* Supplied passage *
*** Block opens ***

The probability that you will change a piece of code in the near future increases when you make changes to that code or to code in its vicinity.
Recently, we were about to make changes to parts of a system that hadn’t been changed in about ten years. When we discussed how to approach the change, the argument that we probably wouldn’t change that code again in the foreseeable future came up. So why should we bother to refactor it and make sure it was testable? The cost for refactoring that code was deemed extremely high, and was an investment that would not pay off any time soon.
We opted for the quick fix, and made as minor changes to the code as possible. The reasons for not touching the code more than necessary seemed overwhelming.
Well, the following weeks we found ourselves making changes to that code over and over again. While testing that part of the code, we found that we needed a few more changes after all. One change led to another, and it was like we’d brought that code back to life, and now had to take care of it. Since we did not invest much in code quality at any stage as “this is the last change in ten years – promise”, the cost for each change was very high.
I don’t think this is an uncommon phenomenon. My theory is that once you make a change to a file, the probability that you’ll revisit that file increases. Whenever you make changes to a piece of code you start testing it. When you start testing it you might find things that needs to be fixed. When your customers see your new functionality they might come up with new suggestions. All this leads to new changes to the code and the process starts all over again.
Finding Some Data
To test this theory out, I created a small ruby application that reads a subversion log. For each path in the log, it records the dates that path has been changed. It then records the time between each consecutive change to each file and counts the number of times the different intervals are found. This is put into a histogram with each bar representing a week. If the time between two consecutive changes to a file is two and a half week, the bin in the histogram that represents two week intervals is increased by one. Files that only occurs once in the log are discarded as they have only been added to the repository, but never been worked on (this might be an oversight on my part, but I don’t think so).
Armed with the histogram, we can plot the probability density of the time interval between changes to a file.
When I ran this against our subversion repository as well as two open source repositories (gcc and python), the resulting histograms showed similar characteristics (the histogram below shows the results for gcc). The bar on the far left shows the amount of changes that occurred to files within a week. The bar on the far right represents the sum of all changes with over a year between them. This bar represents an interval well over a week, so it should probably be represented lower and wider bar.

Histogram for gcc svn log
The data from these repositories shows a 50% chance that a file will be revisited within a 4-5 week period, and around a 30 % chance that the file will be revisited within the same week.
Implications
So, if we’re correct in our assumption that each change to a file increases the chance of us revisiting it, might that affect how we go about and make those changes?
I think that one thing this shows us is that the probability that an investment in code quality made now will pay off in the near future is quite high. Invest a bit each time you change something and chances are that you’ll reap the benefits of that investment within a few weeks.
I think it also shows that you might get away with smaller refactorings at each time you change code than you might think. As you’ll probably work on the same code in the near future, you can opt to spread that investment in code quality over a couple of times rather than doing it all at once. Hence you can strike a balance between making code better and moving forward.
In our particular case with the ten year old corpse brought back to life, the rationale for the quick fixes was that since we won’t touch this code often, it does not matter that much if each change costs a bit more than usual. Besides, it would mean a lot of work to make code better and we saw little benefit from that work in the near future.
What in fact happened was that we ended up with quite a few changes to the code that were each quite hard because no investment was made to make subsequent changes easier. The accumulated cost was quite high. Had we from the beginning worked under the assumption that we would revisit this code regularly, things might have gone differently.
We hopefully learned our lesson.

*** Block closes ***

* Work instruction 1 *
According to the article on revisiting changed code, how long a time does each bar in the histogram represent in general?
* Work instruction 2 *
List all the repositories that the author of the article on revisiting changed code ran the ruby application against.

* Extracted material *

*** Block opens ***

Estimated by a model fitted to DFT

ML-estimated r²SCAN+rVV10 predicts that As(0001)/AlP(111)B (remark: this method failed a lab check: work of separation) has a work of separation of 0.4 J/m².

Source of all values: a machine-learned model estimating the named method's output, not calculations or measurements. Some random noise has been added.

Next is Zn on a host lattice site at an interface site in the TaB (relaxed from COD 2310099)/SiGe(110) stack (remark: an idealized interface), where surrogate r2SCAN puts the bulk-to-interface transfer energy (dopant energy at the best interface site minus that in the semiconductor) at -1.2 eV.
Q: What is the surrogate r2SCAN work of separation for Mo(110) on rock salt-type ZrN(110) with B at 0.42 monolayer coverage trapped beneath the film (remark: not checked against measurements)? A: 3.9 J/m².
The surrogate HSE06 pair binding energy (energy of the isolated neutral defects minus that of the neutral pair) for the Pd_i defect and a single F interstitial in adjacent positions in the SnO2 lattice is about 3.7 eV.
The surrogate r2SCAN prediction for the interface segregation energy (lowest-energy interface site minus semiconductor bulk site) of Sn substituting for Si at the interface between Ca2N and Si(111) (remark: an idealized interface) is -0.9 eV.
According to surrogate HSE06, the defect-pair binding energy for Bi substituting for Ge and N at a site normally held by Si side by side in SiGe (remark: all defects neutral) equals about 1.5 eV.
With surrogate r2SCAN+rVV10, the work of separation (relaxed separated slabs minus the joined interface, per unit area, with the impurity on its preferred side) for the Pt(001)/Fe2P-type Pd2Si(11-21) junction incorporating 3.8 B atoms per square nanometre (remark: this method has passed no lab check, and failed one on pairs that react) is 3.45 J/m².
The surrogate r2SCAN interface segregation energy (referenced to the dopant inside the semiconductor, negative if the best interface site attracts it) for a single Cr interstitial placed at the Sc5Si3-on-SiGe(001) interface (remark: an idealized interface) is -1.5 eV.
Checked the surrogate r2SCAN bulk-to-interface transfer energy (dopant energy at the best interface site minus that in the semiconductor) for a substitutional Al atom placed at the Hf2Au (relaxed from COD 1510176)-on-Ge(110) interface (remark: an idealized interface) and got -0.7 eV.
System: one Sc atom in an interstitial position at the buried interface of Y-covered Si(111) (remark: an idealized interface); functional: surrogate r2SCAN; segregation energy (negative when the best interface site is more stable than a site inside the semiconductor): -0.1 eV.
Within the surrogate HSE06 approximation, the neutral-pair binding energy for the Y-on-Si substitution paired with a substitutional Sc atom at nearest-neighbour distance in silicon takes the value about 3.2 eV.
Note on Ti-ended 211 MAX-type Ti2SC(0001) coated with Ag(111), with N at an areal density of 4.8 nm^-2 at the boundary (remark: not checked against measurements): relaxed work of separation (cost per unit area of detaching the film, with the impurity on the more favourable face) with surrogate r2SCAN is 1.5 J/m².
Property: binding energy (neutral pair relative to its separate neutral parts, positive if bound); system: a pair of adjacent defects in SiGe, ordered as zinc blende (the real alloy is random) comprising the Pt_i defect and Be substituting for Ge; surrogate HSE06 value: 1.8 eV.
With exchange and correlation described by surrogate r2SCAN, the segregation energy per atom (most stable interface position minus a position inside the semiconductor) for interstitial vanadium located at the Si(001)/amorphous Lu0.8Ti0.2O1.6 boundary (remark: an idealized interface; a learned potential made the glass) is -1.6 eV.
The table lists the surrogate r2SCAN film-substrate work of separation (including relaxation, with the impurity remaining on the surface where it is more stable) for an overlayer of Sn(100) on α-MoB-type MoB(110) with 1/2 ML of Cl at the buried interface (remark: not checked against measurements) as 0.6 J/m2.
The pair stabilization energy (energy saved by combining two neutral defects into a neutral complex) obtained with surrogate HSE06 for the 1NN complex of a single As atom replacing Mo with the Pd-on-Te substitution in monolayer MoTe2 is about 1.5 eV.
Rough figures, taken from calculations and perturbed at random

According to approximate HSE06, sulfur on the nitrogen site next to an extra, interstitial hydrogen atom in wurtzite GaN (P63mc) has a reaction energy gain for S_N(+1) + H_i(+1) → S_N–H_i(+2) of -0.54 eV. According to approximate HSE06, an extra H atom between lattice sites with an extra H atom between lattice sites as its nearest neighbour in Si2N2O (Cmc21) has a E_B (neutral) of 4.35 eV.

*** Block closes ***
*** Block opens ***

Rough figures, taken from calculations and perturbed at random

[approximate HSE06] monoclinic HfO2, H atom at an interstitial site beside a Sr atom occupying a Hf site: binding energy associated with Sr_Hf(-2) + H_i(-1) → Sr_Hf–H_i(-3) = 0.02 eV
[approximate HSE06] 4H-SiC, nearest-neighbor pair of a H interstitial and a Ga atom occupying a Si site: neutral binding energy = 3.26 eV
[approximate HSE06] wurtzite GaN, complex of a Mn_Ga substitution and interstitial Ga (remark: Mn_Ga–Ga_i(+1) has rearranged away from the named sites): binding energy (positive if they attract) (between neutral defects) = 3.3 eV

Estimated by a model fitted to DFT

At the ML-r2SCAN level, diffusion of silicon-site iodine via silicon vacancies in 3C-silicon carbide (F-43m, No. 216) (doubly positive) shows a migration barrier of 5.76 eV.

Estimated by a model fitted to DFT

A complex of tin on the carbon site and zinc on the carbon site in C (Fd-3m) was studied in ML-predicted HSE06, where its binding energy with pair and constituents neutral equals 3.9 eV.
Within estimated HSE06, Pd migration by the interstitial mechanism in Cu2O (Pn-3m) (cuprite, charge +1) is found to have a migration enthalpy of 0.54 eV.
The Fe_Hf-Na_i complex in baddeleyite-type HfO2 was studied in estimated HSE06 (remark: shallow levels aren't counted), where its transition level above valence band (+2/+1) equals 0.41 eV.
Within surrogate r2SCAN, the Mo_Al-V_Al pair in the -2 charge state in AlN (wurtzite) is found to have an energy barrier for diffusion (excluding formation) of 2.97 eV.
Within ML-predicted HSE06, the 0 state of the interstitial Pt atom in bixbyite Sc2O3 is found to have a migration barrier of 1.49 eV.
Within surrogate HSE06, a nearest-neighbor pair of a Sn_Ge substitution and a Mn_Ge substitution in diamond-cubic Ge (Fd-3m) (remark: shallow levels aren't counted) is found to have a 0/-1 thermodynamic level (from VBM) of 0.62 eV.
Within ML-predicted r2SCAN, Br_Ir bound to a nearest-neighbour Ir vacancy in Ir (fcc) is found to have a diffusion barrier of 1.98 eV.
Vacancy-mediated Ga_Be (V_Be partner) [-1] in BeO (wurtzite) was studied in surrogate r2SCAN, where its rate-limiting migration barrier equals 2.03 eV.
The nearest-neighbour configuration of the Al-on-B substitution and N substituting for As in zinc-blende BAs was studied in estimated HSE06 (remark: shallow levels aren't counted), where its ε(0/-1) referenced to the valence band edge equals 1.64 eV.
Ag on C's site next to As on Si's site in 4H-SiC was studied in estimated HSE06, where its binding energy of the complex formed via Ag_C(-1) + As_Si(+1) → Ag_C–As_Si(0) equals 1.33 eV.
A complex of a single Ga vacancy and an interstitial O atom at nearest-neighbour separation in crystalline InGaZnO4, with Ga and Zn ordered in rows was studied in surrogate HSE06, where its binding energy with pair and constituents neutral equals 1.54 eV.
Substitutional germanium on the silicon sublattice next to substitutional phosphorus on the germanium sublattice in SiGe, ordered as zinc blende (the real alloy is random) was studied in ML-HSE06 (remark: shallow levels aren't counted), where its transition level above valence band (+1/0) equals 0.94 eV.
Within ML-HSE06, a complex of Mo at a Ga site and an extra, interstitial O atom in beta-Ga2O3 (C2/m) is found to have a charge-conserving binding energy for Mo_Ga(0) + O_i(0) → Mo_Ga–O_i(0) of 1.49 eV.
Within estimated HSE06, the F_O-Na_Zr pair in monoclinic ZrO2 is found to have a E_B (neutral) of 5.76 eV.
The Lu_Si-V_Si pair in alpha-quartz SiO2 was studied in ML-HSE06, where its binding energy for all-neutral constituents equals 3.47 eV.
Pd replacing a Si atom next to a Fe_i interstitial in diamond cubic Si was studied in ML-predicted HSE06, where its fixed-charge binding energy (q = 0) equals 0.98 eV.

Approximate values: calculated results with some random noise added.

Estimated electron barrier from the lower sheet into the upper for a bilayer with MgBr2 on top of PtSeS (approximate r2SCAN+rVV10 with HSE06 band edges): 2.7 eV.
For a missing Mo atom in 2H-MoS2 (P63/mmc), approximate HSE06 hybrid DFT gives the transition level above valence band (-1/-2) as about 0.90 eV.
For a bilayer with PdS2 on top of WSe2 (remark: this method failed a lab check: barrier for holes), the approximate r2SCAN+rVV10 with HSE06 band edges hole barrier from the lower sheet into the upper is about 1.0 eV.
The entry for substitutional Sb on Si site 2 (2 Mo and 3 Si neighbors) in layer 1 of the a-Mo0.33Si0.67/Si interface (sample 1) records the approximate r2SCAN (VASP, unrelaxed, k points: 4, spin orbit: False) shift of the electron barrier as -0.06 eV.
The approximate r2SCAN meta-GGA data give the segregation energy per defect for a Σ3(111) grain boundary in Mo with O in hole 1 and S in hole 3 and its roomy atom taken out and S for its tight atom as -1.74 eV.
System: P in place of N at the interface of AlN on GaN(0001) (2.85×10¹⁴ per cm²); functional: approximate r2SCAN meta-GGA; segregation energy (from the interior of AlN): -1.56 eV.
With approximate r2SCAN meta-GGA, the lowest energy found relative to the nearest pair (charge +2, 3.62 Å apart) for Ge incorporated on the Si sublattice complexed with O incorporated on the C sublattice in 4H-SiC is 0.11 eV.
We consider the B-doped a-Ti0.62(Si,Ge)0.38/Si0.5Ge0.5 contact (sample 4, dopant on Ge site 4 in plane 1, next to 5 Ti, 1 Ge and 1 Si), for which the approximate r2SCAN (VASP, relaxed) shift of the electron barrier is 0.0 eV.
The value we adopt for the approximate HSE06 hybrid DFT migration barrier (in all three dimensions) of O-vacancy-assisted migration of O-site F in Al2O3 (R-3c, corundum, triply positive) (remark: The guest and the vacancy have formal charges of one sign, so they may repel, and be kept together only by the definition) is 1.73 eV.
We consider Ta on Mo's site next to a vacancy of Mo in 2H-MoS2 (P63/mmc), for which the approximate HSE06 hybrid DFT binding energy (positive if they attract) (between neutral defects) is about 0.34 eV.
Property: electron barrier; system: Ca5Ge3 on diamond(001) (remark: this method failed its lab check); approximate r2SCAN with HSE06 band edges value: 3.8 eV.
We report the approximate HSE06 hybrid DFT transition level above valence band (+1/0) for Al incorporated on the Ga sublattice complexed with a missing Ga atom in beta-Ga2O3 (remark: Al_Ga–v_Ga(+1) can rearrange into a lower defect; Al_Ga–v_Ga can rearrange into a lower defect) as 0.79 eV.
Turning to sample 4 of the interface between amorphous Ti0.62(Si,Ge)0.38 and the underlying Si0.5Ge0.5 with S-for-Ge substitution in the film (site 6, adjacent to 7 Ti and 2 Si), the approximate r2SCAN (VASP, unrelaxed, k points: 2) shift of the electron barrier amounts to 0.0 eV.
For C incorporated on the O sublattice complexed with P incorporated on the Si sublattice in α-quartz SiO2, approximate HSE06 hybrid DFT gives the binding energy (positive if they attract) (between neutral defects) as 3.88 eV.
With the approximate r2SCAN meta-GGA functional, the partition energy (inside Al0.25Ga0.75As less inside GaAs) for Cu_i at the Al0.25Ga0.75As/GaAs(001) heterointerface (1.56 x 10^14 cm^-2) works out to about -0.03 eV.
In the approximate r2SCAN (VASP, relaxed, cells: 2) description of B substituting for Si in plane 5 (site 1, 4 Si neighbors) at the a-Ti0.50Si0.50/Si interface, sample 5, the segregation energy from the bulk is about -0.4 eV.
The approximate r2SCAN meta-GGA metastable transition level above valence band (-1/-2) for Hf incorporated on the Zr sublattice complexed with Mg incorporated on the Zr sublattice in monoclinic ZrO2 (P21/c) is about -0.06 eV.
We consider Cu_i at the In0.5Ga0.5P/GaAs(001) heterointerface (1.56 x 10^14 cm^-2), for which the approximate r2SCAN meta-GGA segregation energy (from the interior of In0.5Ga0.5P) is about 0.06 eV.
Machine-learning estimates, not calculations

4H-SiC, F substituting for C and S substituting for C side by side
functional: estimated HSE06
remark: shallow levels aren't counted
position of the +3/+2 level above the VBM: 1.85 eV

*** Block closes ***

* Expected output 1 *
A week.

* Expected output 2 *
The author's own subversion repository ("our subversion repository"), the gcc repository and the python repository.